__EXERCISE PROMPT__
Restate the data below word for word, keeping each line intact.

__DATASET EXTRACT__
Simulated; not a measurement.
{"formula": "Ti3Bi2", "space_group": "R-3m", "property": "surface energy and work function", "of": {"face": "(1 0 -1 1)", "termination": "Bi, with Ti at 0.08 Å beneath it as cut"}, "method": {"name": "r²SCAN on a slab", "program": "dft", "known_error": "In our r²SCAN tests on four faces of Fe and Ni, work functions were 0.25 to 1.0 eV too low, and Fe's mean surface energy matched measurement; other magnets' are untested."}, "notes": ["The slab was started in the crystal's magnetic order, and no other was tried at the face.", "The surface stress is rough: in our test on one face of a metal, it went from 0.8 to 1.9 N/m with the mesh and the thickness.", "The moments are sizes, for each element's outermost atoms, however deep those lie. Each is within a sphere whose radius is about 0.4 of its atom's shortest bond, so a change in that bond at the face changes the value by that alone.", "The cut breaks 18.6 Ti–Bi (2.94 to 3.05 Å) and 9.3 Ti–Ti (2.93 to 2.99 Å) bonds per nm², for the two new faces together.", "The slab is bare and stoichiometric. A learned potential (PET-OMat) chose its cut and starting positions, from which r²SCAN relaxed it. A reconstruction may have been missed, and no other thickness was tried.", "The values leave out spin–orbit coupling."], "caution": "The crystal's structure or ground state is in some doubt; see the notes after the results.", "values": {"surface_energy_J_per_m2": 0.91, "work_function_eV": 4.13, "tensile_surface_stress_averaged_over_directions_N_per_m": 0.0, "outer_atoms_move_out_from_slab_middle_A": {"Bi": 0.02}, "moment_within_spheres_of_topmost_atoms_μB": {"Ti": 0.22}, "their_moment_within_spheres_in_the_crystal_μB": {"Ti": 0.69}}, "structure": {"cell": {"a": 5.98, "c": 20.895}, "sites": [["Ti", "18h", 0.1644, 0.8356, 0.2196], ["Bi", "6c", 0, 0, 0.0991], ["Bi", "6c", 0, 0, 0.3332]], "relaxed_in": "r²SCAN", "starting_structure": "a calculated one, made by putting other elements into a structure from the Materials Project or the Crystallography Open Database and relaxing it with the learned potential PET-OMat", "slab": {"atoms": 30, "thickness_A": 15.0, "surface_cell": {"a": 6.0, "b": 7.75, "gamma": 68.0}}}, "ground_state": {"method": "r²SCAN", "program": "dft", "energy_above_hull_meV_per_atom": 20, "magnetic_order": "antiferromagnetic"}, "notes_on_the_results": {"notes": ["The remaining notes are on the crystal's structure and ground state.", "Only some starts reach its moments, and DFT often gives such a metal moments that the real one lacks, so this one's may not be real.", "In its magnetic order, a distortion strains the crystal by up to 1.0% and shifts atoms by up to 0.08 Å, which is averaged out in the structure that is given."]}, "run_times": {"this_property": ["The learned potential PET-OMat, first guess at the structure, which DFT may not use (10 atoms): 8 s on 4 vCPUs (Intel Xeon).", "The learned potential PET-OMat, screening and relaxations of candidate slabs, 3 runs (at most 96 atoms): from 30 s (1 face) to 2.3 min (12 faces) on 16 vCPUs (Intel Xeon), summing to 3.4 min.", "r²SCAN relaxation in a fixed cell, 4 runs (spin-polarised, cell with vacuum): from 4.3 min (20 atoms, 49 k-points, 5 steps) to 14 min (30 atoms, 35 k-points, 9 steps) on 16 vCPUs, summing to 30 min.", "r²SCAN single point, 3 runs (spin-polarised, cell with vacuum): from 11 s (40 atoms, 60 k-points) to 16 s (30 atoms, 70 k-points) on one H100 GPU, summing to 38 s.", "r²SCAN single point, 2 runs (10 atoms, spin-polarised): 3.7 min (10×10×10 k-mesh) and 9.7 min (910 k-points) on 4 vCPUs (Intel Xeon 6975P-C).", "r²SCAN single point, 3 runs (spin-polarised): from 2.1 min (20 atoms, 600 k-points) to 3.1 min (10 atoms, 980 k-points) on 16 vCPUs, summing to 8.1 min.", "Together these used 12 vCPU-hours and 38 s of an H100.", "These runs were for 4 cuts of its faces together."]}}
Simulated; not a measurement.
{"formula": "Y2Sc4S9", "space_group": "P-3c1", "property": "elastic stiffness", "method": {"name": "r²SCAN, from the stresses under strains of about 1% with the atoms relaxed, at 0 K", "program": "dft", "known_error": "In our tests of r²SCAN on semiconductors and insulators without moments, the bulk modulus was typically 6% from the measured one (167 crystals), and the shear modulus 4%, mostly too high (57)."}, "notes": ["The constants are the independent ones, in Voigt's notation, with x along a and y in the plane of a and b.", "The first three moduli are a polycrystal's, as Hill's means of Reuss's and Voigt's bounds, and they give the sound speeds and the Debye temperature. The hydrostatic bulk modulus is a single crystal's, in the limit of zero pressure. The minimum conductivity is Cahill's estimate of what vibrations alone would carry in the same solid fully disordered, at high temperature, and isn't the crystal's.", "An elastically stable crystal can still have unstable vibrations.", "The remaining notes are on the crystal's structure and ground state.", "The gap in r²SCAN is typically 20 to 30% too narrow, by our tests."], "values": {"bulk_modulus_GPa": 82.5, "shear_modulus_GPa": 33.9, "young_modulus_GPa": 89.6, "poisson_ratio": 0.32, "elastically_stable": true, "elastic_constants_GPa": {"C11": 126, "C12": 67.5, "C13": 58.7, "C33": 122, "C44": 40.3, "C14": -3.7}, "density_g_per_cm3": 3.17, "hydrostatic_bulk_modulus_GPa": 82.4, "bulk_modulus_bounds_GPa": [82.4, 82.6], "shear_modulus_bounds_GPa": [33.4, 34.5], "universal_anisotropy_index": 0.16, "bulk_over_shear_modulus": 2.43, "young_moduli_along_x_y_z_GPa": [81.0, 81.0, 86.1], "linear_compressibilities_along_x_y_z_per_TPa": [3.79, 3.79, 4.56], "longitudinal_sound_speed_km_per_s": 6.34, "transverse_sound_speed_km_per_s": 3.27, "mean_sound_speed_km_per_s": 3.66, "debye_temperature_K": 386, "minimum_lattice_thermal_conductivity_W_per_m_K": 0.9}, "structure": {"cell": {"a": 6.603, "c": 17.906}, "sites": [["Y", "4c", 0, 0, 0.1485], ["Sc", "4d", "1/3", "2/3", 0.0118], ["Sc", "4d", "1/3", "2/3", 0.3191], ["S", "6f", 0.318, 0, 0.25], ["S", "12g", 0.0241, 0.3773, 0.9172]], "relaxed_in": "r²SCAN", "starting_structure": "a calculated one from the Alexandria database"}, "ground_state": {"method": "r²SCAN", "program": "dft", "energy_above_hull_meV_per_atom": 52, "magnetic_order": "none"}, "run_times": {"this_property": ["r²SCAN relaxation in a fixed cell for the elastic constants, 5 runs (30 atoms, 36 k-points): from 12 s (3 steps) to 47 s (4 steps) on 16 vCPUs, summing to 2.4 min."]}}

__ANSWER AREA__
Simulated; not a measurement.
{"formula": "Ti3Bi2", "space_group": "R-3m", "property": "surface energy and work function", "of": {"face": "(1 0 -1 1)", "termination": "Bi, with Ti at 0.08 Å beneath it as cut"}, "method": {"name": "r²SCAN on a slab", "program": "dft", "known_error": "In our r²SCAN tests on four faces of Fe and Ni, work functions were 0.25 to 1.0 eV too low, and Fe's mean surface energy matched measurement; other magnets' are untested."}, "notes": ["The slab was started in the crystal's magnetic order, and no other was tried at the face.", "The surface stress is rough: in our test on one face of a metal, it went from 0.8 to 1.9 N/m with the mesh and the thickness.", "The moments are sizes, for each element's outermost atoms, however deep those lie. Each is within a sphere whose radius is about 0.4 of its atom's shortest bond, so a change in that bond at the face changes the value by that alone.", "The cut breaks 18.6 Ti–Bi (2.94 to 3.05 Å) and 9.3 Ti–Ti (2.93 to 2.99 Å) bonds per nm², for the two new faces together.", "The slab is bare and stoichiometric. A learned potential (PET-OMat) chose its cut and starting positions, from which r²SCAN relaxed it. A reconstruction may have been missed, and no other thickness was tried.", "The values leave out spin–orbit coupling."], "caution": "The crystal's structure or ground state is in some doubt; see the notes after the results.", "values": {"surface_energy_J_per_m2": 0.91, "work_function_eV": 4.13, "tensile_surface_stress_averaged_over_directions_N_per_m": 0.0, "outer_atoms_move_out_from_slab_middle_A": {"Bi": 0.02}, "moment_within_spheres_of_topmost_atoms_μB": {"Ti": 0.22}, "their_moment_within_spheres_in_the_crystal_μB": {"Ti": 0.69}}, "structure": {"cell": {"a": 5.98, "c": 20.895}, "sites": [["Ti", "18h", 0.1644, 0.8356, 0.2196], ["Bi", "6c", 0, 0, 0.0991], ["Bi", "6c", 0, 0, 0.3332]], "relaxed_in": "r²SCAN", "starting_structure": "a calculated one, made by putting other elements into a structure from the Materials Project or the Crystallography Open Database and relaxing it with the learned potential PET-OMat", "slab": {"atoms": 30, "thickness_A": 15.0, "surface_cell": {"a": 6.0, "b": 7.75, "gamma": 68.0}}}, "ground_state": {"method": "r²SCAN", "program": "dft", "energy_above_hull_meV_per_atom": 20, "magnetic_order": "antiferromagnetic"}, "notes_on_the_results": {"notes": ["The remaining notes are on the crystal's structure and ground state.", "Only some starts reach its moments, and DFT often gives such a metal moments that the real one lacks, so this one's may not be real.", "In its magnetic order, a distortion strains the crystal by up to 1.0% and shifts atoms by up to 0.08 Å, which is averaged out in the structure that is given."]}, "run_times": {"this_property": ["The learned potential PET-OMat, first guess at the structure, which DFT may not use (10 atoms): 8 s on 4 vCPUs (Intel Xeon).", "The learned potential PET-OMat, screening and relaxations of candidate slabs, 3 runs (at most 96 atoms): from 30 s (1 face) to 2.3 min (12 faces) on 16 vCPUs (Intel Xeon), summing to 3.4 min.", "r²SCAN relaxation in a fixed cell, 4 runs (spin-polarised, cell with vacuum): from 4.3 min (20 atoms, 49 k-points, 5 steps) to 14 min (30 atoms, 35 k-points, 9 steps) on 16 vCPUs, summing to 30 min.", "r²SCAN single point, 3 runs (spin-polarised, cell with vacuum): from 11 s (40 atoms, 60 k-points) to 16 s (30 atoms, 70 k-points) on one H100 GPU, summing to 38 s.", "r²SCAN single point, 2 runs (10 atoms, spin-polarised): 3.7 min (10×10×10 k-mesh) and 9.7 min (910 k-points) on 4 vCPUs (Intel Xeon 6975P-C).", "r²SCAN single point, 3 runs (spin-polarised): from 2.1 min (20 atoms, 600 k-points) to 3.1 min (10 atoms, 980 k-points) on 16 vCPUs, summing to 8.1 min.", "Together these used 12 vCPU-hours and 38 s of an H100.", "These runs were for 4 cuts of its faces together."]}}
Simulated; not a measurement.
{"formula": "Y2Sc4S9", "space_group": "P-3c1", "property": "elastic stiffness", "method": {"name": "r²SCAN, from the stresses under strains of about 1% with the atoms relaxed, at 0 K", "program": "dft", "known_error": "In our tests of r²SCAN on semiconductors and insulators without moments, the bulk modulus was typically 6% from the measured one (167 crystals), and the shear modulus 4%, mostly too high (57)."}, "notes": ["The constants are the independent ones, in Voigt's notation, with x along a and y in the plane of a and b.", "The first three moduli are a polycrystal's, as Hill's means of Reuss's and Voigt's bounds, and they give the sound speeds and the Debye temperature. The hydrostatic bulk modulus is a single crystal's, in the limit of zero pressure. The minimum conductivity is Cahill's estimate of what vibrations alone would carry in the same solid fully disordered, at high temperature, and isn't the crystal's.", "An elastically stable crystal can still have unstable vibrations.", "The remaining notes are on the crystal's structure and ground state.", "The gap in r²SCAN is typically 20 to 30% too narrow, by our tests."], "values": {"bulk_modulus_GPa": 82.5, "shear_modulus_GPa": 33.9, "young_modulus_GPa": 89.6, "poisson_ratio": 0.32, "elastically_stable": true, "elastic_constants_GPa": {"C11": 126, "C12": 67.5, "C13": 58.7, "C33": 122, "C44": 40.3, "C14": -3.7}, "density_g_per_cm3": 3.17, "hydrostatic_bulk_modulus_GPa": 82.4, "bulk_modulus_bounds_GPa": [82.4, 82.6], "shear_modulus_bounds_GPa": [33.4, 34.5], "universal_anisotropy_index": 0.16, "bulk_over_shear_modulus": 2.43, "young_moduli_along_x_y_z_GPa": [81.0, 81.0, 86.1], "linear_compressibilities_along_x_y_z_per_TPa": [3.79, 3.79, 4.56], "longitudinal_sound_speed_km_per_s": 6.34, "transverse_sound_speed_km_per_s": 3.27, "mean_sound_speed_km_per_s": 3.66, "debye_temperature_K": 386, "minimum_lattice_thermal_conductivity_W_per_m_K": 0.9}, "structure": {"cell": {"a": 6.603, "c": 17.906}, "sites": [["Y", "4c", 0, 0, 0.1485], ["Sc", "4d", "1/3", "2/3", 0.0118], ["Sc", "4d", "1/3", "2/3", 0.3191], ["S", "6f", 0.318, 0, 0.25], ["S", "12g", 0.0241, 0.3773, 0.9172]], "relaxed_in": "r²SCAN", "starting_structure": "a calculated one from the Alexandria database"}, "ground_state": {"method": "r²SCAN", "program": "dft", "energy_above_hull_meV_per_atom": 52, "magnetic_order": "none"}, "run_times": {"this_property": ["r²SCAN relaxation in a fixed cell for the elastic constants, 5 runs (30 atoms, 36 k-points): from 12 s (3 steps) to 47 s (4 steps) on 16 vCPUs, summing to 2.4 min."]}}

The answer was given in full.